→ **Assignment**:
Search the entries for lines with the string "moment" and say how many there are, giving only the number.

→ **Data records**:
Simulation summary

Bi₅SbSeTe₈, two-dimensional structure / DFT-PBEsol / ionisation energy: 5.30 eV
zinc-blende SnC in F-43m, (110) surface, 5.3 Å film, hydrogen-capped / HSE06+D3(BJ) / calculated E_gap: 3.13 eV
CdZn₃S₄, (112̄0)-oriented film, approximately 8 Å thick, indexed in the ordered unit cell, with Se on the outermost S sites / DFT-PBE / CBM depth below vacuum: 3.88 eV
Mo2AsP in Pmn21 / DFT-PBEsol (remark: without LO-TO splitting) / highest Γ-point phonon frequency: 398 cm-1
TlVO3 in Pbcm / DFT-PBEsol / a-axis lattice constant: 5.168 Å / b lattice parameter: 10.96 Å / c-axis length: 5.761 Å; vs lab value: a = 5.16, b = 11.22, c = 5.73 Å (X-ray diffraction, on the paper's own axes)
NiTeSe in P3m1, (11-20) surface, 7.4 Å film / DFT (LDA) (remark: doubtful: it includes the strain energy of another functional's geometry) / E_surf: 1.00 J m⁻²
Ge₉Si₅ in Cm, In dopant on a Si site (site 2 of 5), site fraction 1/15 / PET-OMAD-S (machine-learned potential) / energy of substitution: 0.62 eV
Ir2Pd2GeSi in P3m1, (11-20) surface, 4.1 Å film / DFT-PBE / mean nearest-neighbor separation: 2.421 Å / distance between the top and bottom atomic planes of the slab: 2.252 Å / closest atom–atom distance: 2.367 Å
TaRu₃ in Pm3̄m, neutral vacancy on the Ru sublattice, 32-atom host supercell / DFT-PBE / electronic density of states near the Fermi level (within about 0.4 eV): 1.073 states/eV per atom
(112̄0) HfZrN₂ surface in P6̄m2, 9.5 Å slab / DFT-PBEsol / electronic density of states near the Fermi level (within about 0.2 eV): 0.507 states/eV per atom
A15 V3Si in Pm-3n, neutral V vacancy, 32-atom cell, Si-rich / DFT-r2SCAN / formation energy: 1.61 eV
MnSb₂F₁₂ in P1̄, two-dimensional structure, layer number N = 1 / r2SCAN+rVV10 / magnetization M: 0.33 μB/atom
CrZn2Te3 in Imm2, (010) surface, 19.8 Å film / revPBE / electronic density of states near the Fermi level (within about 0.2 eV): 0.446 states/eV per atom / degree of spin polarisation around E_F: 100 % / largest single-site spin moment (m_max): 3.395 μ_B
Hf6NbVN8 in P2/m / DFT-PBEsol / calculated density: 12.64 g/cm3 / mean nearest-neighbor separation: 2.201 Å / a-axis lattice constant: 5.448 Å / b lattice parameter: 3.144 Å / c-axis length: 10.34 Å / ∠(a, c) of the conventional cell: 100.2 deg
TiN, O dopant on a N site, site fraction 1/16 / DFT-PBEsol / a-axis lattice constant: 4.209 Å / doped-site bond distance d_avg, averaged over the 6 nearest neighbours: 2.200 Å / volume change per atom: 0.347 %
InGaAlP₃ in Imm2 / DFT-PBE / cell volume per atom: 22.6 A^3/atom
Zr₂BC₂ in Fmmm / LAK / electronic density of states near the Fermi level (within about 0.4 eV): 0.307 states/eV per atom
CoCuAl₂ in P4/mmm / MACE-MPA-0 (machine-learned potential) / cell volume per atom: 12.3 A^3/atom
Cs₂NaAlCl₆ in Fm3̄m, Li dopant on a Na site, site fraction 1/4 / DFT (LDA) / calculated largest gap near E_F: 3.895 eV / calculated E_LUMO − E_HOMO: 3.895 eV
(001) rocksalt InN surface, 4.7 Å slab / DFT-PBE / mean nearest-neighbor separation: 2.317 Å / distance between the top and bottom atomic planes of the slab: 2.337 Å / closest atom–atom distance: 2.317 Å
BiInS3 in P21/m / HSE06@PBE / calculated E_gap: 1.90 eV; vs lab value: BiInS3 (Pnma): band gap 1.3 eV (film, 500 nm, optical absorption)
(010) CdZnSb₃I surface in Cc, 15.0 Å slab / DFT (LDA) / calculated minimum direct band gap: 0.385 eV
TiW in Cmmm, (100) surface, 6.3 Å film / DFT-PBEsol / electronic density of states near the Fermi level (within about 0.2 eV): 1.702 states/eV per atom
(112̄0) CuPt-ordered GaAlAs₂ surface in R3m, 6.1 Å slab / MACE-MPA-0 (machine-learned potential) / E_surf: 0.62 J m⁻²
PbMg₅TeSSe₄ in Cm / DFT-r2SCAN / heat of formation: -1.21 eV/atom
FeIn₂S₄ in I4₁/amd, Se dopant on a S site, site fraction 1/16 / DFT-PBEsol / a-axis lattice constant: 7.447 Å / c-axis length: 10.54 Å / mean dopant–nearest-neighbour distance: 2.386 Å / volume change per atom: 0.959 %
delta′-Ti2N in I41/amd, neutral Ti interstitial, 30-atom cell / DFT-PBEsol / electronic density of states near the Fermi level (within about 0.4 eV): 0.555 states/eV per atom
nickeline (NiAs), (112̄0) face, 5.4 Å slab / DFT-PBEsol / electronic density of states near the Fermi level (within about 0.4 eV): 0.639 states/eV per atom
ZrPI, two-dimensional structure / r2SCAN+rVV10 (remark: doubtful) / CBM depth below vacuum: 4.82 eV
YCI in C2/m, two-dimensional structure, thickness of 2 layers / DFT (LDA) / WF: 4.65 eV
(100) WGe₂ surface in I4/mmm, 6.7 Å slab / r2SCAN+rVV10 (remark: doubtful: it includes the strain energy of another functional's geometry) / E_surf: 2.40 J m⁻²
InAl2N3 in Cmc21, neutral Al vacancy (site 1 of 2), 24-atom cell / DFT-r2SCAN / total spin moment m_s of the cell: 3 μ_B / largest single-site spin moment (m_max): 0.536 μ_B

→ **Solution**:
2